▶ What the exercise asks
Once the line containing "Al 0 1.967 12.555" is found in the entries below, restate it and each following line word for word, stopping after the line containing "CaLu2MgO5 (Cmcm), relaxed".

(Records from a dataset)
*** Begin section ***

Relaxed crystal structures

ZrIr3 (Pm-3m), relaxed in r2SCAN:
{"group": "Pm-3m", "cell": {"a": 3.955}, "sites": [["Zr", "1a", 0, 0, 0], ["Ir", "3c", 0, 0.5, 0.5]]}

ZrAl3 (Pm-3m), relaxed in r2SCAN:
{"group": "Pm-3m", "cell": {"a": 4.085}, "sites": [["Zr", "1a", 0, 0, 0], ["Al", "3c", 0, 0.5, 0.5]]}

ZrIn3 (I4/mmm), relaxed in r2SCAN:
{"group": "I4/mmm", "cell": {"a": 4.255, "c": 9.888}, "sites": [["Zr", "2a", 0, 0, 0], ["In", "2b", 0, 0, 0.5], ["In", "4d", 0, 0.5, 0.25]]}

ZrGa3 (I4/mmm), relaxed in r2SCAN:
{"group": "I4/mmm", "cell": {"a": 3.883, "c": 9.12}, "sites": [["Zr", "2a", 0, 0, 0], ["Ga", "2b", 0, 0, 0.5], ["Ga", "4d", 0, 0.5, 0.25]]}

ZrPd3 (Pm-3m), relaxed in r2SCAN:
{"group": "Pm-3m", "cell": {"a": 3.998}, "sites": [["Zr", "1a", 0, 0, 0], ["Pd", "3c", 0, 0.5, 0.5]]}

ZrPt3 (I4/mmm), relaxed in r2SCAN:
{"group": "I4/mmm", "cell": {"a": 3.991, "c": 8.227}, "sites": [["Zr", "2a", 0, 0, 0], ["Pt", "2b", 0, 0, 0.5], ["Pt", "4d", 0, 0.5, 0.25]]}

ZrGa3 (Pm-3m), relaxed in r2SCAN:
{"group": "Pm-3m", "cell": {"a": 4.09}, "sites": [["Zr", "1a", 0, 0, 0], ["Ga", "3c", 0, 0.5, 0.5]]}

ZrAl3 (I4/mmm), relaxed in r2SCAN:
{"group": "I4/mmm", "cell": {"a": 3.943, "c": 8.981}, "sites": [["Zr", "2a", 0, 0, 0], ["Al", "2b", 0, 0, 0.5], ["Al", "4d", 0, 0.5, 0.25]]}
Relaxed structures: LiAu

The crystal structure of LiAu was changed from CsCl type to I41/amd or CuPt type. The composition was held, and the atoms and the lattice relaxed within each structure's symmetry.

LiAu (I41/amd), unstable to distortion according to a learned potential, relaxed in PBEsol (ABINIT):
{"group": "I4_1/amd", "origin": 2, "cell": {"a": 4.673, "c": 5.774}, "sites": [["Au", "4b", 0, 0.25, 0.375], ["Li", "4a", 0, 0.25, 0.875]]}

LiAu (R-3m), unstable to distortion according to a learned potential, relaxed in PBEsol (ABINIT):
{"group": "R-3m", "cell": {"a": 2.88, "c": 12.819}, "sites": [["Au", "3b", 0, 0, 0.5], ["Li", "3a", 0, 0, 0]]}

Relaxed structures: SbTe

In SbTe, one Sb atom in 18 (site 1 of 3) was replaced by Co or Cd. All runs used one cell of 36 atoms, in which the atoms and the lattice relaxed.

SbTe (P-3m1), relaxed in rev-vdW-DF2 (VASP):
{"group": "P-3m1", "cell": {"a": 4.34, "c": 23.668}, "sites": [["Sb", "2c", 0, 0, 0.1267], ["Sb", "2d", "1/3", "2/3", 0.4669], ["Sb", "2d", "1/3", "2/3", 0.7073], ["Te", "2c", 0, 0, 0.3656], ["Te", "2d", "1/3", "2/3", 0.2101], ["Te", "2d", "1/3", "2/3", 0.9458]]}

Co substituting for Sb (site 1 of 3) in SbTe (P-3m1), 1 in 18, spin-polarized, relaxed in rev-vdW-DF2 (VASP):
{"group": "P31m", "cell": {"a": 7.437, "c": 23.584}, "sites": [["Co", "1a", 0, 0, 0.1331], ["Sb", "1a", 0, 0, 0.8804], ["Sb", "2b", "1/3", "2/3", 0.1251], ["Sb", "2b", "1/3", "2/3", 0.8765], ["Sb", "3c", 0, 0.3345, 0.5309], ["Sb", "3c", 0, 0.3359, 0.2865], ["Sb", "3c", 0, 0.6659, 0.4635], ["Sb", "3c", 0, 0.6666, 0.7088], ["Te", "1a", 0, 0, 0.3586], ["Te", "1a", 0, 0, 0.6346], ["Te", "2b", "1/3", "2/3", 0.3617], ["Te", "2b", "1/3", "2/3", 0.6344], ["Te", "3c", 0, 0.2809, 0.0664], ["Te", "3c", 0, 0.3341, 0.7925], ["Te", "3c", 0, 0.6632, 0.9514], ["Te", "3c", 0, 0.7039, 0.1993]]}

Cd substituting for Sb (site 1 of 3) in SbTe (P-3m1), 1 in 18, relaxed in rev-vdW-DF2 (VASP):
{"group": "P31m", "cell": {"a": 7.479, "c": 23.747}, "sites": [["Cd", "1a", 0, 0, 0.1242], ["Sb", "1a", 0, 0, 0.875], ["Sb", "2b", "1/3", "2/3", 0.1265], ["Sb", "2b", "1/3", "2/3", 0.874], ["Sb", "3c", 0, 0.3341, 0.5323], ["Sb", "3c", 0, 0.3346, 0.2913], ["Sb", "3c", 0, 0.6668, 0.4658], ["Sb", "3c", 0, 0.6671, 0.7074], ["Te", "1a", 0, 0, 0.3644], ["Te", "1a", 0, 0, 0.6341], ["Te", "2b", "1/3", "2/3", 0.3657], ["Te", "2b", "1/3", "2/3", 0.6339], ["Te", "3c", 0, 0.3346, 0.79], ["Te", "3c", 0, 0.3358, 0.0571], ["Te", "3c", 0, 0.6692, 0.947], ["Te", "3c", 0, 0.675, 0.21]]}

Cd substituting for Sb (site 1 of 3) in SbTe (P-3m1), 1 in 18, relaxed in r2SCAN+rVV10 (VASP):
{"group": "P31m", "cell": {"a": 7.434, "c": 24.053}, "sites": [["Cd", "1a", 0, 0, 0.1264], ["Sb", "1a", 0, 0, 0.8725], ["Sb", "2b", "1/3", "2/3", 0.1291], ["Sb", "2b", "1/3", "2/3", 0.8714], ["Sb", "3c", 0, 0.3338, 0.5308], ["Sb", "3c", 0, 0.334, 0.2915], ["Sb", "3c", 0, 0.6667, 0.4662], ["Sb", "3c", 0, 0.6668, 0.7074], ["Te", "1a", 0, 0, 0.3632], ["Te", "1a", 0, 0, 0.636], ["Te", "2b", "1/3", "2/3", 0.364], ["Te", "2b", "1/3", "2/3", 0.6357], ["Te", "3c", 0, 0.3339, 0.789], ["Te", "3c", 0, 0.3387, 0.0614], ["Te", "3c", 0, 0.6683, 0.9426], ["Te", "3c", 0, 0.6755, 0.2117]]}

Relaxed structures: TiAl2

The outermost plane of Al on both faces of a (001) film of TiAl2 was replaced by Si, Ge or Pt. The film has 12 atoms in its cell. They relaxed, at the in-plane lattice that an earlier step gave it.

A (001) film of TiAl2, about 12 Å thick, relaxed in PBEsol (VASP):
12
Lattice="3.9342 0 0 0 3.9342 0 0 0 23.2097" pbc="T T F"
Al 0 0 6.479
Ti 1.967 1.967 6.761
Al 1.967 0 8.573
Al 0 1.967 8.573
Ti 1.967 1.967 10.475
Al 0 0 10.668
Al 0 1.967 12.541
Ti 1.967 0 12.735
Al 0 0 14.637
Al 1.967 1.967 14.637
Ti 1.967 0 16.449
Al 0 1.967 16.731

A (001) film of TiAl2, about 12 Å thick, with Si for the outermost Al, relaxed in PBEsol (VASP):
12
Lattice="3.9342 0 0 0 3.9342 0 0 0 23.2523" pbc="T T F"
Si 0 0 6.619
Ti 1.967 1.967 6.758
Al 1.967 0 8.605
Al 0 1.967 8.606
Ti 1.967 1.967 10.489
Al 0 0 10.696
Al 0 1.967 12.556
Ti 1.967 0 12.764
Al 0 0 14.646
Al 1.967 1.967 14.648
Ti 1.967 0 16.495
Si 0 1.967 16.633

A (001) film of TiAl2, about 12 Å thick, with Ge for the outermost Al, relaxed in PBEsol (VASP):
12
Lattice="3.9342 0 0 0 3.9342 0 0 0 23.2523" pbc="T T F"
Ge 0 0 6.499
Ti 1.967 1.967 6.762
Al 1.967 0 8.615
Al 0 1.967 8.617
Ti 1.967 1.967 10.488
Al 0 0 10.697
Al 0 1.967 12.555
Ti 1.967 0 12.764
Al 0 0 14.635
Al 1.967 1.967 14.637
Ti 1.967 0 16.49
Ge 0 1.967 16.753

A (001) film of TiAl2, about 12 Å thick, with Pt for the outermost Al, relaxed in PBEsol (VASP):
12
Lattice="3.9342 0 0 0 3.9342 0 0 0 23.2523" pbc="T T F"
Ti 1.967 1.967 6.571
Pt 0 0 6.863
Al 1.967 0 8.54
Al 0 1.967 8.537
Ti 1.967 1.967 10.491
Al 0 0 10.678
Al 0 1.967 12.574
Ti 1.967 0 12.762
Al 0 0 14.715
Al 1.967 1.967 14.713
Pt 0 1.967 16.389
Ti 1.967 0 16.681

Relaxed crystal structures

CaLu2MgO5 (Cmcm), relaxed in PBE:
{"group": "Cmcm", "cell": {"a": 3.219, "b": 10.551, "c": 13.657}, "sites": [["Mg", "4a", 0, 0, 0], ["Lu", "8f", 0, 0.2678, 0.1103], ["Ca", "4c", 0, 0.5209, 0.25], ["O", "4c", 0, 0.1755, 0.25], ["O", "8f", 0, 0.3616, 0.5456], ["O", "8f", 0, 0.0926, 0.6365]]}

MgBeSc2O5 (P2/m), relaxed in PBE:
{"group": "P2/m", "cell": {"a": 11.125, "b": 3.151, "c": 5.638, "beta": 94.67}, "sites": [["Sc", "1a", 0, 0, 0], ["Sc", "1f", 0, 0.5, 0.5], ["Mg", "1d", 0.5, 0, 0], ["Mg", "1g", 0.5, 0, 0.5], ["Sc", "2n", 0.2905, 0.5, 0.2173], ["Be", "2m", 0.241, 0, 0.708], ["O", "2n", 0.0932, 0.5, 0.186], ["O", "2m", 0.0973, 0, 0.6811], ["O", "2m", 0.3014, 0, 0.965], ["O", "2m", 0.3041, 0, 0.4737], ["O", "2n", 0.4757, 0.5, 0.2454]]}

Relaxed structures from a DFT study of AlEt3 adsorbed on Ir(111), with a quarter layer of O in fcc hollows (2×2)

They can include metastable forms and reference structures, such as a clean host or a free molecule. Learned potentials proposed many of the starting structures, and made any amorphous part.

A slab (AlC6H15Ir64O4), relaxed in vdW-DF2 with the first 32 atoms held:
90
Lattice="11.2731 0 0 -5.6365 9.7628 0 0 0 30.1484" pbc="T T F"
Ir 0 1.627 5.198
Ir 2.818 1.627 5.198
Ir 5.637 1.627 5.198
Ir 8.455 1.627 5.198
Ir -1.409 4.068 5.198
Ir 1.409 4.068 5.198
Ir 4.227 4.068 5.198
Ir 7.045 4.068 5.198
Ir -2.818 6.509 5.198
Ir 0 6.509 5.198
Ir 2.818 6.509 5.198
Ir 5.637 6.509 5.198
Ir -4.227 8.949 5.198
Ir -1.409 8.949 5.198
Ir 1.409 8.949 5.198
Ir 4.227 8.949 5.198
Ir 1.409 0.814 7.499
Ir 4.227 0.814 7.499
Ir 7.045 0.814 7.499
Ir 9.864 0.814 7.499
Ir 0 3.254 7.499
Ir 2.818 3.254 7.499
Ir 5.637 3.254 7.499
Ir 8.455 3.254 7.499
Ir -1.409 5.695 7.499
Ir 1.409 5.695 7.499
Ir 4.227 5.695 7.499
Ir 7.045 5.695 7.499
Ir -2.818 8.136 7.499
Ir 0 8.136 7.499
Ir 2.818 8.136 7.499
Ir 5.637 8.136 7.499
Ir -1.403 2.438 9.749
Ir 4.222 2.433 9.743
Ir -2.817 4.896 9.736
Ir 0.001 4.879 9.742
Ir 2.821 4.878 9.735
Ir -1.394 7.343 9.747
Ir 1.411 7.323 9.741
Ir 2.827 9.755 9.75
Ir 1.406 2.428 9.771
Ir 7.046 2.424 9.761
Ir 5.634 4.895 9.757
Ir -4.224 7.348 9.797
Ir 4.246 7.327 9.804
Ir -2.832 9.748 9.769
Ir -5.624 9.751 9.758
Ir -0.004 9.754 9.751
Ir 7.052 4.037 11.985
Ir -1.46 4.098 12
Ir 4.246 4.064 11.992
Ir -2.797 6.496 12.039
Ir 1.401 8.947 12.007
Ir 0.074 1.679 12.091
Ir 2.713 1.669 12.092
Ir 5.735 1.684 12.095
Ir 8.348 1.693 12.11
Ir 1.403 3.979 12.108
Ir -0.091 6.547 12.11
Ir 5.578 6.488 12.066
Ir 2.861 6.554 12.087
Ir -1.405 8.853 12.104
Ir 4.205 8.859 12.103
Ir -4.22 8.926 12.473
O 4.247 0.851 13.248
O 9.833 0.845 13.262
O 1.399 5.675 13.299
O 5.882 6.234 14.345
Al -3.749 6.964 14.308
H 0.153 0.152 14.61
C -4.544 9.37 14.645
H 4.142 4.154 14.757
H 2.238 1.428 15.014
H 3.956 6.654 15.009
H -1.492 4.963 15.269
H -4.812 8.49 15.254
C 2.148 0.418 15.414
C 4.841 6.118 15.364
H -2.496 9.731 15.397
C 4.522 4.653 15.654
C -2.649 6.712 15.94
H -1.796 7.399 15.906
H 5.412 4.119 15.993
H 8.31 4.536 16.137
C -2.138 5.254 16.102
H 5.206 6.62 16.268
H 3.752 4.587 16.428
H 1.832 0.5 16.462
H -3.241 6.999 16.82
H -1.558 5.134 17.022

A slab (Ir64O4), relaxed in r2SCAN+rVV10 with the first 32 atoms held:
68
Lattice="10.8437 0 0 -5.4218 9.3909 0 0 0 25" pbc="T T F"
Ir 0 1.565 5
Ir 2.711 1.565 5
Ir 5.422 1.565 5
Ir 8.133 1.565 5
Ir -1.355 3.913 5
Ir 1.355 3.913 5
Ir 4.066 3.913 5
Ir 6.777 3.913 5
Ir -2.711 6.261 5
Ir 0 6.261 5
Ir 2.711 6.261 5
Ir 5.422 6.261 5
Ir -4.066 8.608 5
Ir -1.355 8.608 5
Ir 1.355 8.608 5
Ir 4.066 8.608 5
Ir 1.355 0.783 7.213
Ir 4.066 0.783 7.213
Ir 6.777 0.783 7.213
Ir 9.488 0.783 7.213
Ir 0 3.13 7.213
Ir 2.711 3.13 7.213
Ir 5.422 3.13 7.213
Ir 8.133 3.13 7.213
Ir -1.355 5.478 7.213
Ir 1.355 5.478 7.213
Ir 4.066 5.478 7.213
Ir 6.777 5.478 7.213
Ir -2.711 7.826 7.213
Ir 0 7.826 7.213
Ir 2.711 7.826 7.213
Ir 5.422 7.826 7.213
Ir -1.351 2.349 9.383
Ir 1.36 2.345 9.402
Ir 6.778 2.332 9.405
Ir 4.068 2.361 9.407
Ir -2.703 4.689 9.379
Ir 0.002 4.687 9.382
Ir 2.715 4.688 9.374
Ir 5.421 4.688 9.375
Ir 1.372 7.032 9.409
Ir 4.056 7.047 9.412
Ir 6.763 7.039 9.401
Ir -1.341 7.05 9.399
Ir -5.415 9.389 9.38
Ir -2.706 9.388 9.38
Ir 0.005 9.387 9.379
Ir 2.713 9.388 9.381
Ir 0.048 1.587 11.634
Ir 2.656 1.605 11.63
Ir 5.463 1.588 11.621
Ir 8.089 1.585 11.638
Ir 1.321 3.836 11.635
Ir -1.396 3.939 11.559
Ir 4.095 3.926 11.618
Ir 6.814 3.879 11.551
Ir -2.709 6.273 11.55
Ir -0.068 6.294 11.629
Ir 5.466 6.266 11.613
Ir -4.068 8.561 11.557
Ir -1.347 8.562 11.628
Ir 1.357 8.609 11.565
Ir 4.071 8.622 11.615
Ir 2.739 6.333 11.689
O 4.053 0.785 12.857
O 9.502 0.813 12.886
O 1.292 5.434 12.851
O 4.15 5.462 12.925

*** End section ***

▶ Solved problem
Al 0 1.967 12.555
Ti 1.967 0 12.764
Al 0 0 14.635
Al 1.967 1.967 14.637
Ti 1.967 0 16.49
Ge 0 1.967 16.753

A (001) film of TiAl2, about 12 Å thick, with Pt for the outermost Al, relaxed in PBEsol (VASP):
12
Lattice="3.9342 0 0 0 3.9342 0 0 0 23.2523" pbc="T T F"
Ti 1.967 1.967 6.571
Pt 0 0 6.863
Al 1.967 0 8.54
Al 0 1.967 8.537
Ti 1.967 1.967 10.491
Al 0 0 10.678
Al 0 1.967 12.574
Ti 1.967 0 12.762
Al 0 0 14.715
Al 1.967 1.967 14.713
Pt 0 1.967 16.389
Ti 1.967 0 16.681

Relaxed crystal structures

CaLu2MgO5 (Cmcm), relaxed in PBE:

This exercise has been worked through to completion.